LitTraceQA: Literature-Grounded Question Answering
LitTraceQA evaluates whether systems can answer research questions with grounded evidence from scientific papers. Given a question and requested answer types, a system must retrieve the relevant paper or papers from the released metadata pool, identify coarse evidence locations, and return the final answer in the requested format.
Evaluation
Submissions should contain one JSON object per question with a stable query identifier, retrieved paper IDs, supporting evidence locations, and the answer object.

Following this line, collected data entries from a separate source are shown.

Relaxed structures: Ni2SiO4

In Ni2SiO4, every O atom was replaced by S or Se. Each began in the structure of Ni2SiO4, and the atoms and the lattice relaxed within its symmetry.

Ni2SiS4 (Fd-3m), relaxed in PBEsol (VASP):
{"group": "Fd-3m", "origin": 2, "cell": {"a": 9.517}, "sites": [["Ni", "16c", 0, 0, 0], ["S", "32e", 0.0087, 0.0087, 0.2413], ["Si", "8b", 0.125, 0.125, 0.625]]}

Relaxed structures: Mn2CoO3

Biaxial strain was applied to Mn2CoO3 in the (001) plane. Positive strain is tensile. Indices refer to the conventional cell of the ordered crystal (Immm). On the cubic axes of the simpler crystal in which Mn and Co aren't told apart, (001) is of the type {110}. The atoms and the rest of the lattice relaxed, so that the only stress is the imposed one.

Mn2CoO3 (Immm), -0.8% biaxial strain in the (001) plane, spin-polarized, relaxed in PBEsol (VASP):
{"group": "Immm", "cell": {"a": 3.014, "b": 4.255, "c": 9.011}, "sites": [["Co", "2c", 0, 0, 0.5], ["Mn", "4i", 0, 0, 0.1631], ["O", "2b", 0, 0.5, 0.5], ["O", "4j", 0, 0.5, 0.1704]]}

Mn2CoO3 (Immm), -1.6% biaxial strain in the (001) plane, spin-polarized, relaxed in PBEsol (VASP):
{"group": "Immm", "cell": {"a": 2.99, "b": 4.221, "c": 9.103}, "sites": [["Co", "2c", 0, 0, 0.5], ["Mn", "4i", 0, 0, 0.1623], ["O", "2b", 0, 0.5, 0.5], ["O", "4j", 0, 0.5, 0.1707]]}

Mn2CoO3 (Immm), -2.4% biaxial strain in the (001) plane, spin-polarized, relaxed in PBEsol (VASP):
{"group": "Immm", "cell": {"a": 2.965, "b": 4.186, "c": 9.196}, "sites": [["Co", "2c", 0, 0, 0.5], ["Mn", "4i", 0, 0, 0.1614], ["O", "2b", 0, 0.5, 0.5], ["O", "4j", 0, 0.5, 0.171]]}

Mn2CoO3 (Immm), -2.4% biaxial strain in the (001) plane, other dimensions held, spin-polarized, relaxed in PBEsol (VASP):
{"group": "Immm", "cell": {"a": 2.965, "b": 4.186, "c": 8.923}, "sites": [["Co", "2c", 0, 0, 0.5], ["Mn", "4i", 0, 0, 0.1618], ["O", "2b", 0, 0.5, 0.5], ["O", "4j", 0, 0.5, 0.1706]]}
Relaxed structures: AlBNP

Biaxial strain was applied to AlBNP in the (0001) plane. Positive strain is tensile. Indices refer to the conventional cell of the ordered crystal (P-6m2). The atoms and the rest of the lattice relaxed, so that the only stress is the imposed one.

AlBNP (P-6m2), -2% biaxial strain in the (0001) plane, relaxed in PBE+D3(BJ) (Quantum ESPRESSO):
{"group": "P-6m2", "cell": {"a": 3.094, "c": 6.499}, "sites": [["Al", "1a", 0, 0, 0], ["B", "1b", 0, 0, 0.5], ["N", "1e", "2/3", "1/3", 0], ["P", "1d", "1/3", "2/3", 0.5]]}

AlBNP (P-6m2), -2% biaxial strain in the (0001) plane, relaxed in PBE+D3 (VASP):
{"group": "P-6m2", "cell": {"a": 3.099, "c": 6.869}, "sites": [["Al", "1a", 0, 0, 0], ["B", "1b", 0, 0, 0.5], ["N", "1e", "2/3", "1/3", 0], ["P", "1d", "1/3", "2/3", 0.5]]}

AlBNP (P-6m2), -1% biaxial strain in the (0001) plane, relaxed in PBE+D3(BJ) (Quantum ESPRESSO):
{"group": "P-6m2", "cell": {"a": 3.126, "c": 6.505}, "sites": [["Al", "1a", 0, 0, 0], ["B", "1b", 0, 0, 0.5], ["N", "1e", "2/3", "1/3", 0], ["P", "1d", "1/3", "2/3", 0.5]]}

AlBNP (P-6m2), -1% biaxial strain in the (0001) plane, relaxed in PBE+D3 (VASP):
{"group": "P-6m2", "cell": {"a": 3.13, "c": 6.872}, "sites": [["Al", "1a", 0, 0, 0], ["B", "1b", 0, 0, 0.5], ["N", "1e", "2/3", "1/3", 0], ["P", "1d", "1/3", "2/3", 0.5]]}

AlBNP (P-6m2), +1% biaxial strain in the (0001) plane, relaxed in PBE+D3(BJ) (Quantum ESPRESSO):
{"group": "P-6m2", "cell": {"a": 3.189, "c": 6.505}, "sites": [["Al", "1a", 0, 0, 0], ["B", "1b", 0, 0, 0.5], ["N", "1e", "2/3", "1/3", 0], ["P", "1d", "1/3", "2/3", 0.5]]}

AlBNP (P-6m2), +1% biaxial strain in the (0001) plane, relaxed in PBE+D3 (VASP):
{"group": "P-6m2", "cell": {"a": 3.193, "c": 6.87}, "sites": [["Al", "1a", 0, 0, 0], ["B", "1b", 0, 0, 0.5], ["N", "1e", "2/3", "1/3", 0], ["P", "1d", "1/3", "2/3", 0.5]]}

AlBNP (P-6m2), +2% biaxial strain in the (0001) plane, relaxed in PBE+D3(BJ) (Quantum ESPRESSO):
{"group": "P-6m2", "cell": {"a": 3.22, "c": 6.501}, "sites": [["Al", "1a", 0, 0, 0], ["B", "1b", 0, 0, 0.5], ["N", "1e", "2/3", "1/3", 0], ["P", "1d", "1/3", "2/3", 0.5]]}

AlBNP (P-6m2), +2% biaxial strain in the (0001) plane, relaxed in PBE+D3 (VASP):
{"group": "P-6m2", "cell": {"a": 3.225, "c": 6.865}, "sites": [["Al", "1a", 0, 0, 0], ["B", "1b", 0, 0, 0.5], ["N", "1e", "2/3", "1/3", 0], ["P", "1d", "1/3", "2/3", 0.5]]}

AlBNP (P-6m2), +2% biaxial strain in the (0001) plane, other dimensions held, relaxed in PBE+D3(BJ) (Quantum ESPRESSO):
{"group": "P-6m2", "cell": {"a": 3.22, "c": 6.506}, "sites": [["Al", "1a", 0, 0, 0], ["B", "1b", 0, 0, 0.5], ["N", "1e", "2/3", "1/3", 0], ["P", "1d", "1/3", "2/3", 0.5]]}

AlBNP (P-6m2), +2% biaxial strain in the (0001) plane, other dimensions held, relaxed in PBE+D3 (VASP):
{"group": "P-6m2", "cell": {"a": 3.225, "c": 6.872}, "sites": [["Al", "1a", 0, 0, 0], ["B", "1b", 0, 0, 0.5], ["N", "1e", "2/3", "1/3", 0], ["P", "1d", "1/3", "2/3", 0.5]]}
Relaxed crystal structures

GeSe2 (P42/nmc), relaxed in r2SCAN+rVV10:
{"group": "P4_2/nmc", "origin": 1, "cell": {"a": 7.483, "c": 11.177}, "sites": [["Ge", "8g", 0, 0.2475, 0.1155], ["Se", "8f", 0.2646, 0.2646, 0], ["Se", "4c", 0, 0, 0.2505], ["Se", "4d", 0, 0.5, 0.2455]]}

TeSe2 (Pbca), relaxed in r2SCAN+rVV10:
{"group": "Pbca", "cell": {"a": 6.217, "b": 6.31, "c": 9.517}, "sites": [["Te", "4a", 0, 0, 0], ["Se", "8c", 0.0778, 0.0821, 0.4003]]}

SbSe2 (C2/m), relaxed in r2SCAN+rVV10:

{"query_id": "q_001", "gold_papers": [{"paper_id": "acl2025_00005"}], "evidence": [{"paper_id": "acl2025_00005", "source_type": "table", "locator": {"page": 6, "table_id": "Table 4"}}], "answer": {"freeform": {"text": "14.70"}}}
The public evaluator reports macro paper retrieval precision, recall, and F1; macro evidence precision, recall, and F1 using coarse evidence matches; and answer metrics for multiple-choice, freeform, and table outputs. Final ranking will use a hidden evaluation set.
Development Release
The current Hugging Face release is the public development set. It includes gold validation records, input-only validation records, a sample submission, a searchable paper metadata pool, a machine-readable schema, and a local evaluator. It is intended for format inspection, loader development, prompt tuning, and local validation, not as the hidden leaderboard test set.
Resources
LitTraceQA annotations and benchmark files are released under CC BY-NC 4.0. Paper metadata remains subject to the original publishers' terms, and PDFs are not redistributed in the dataset.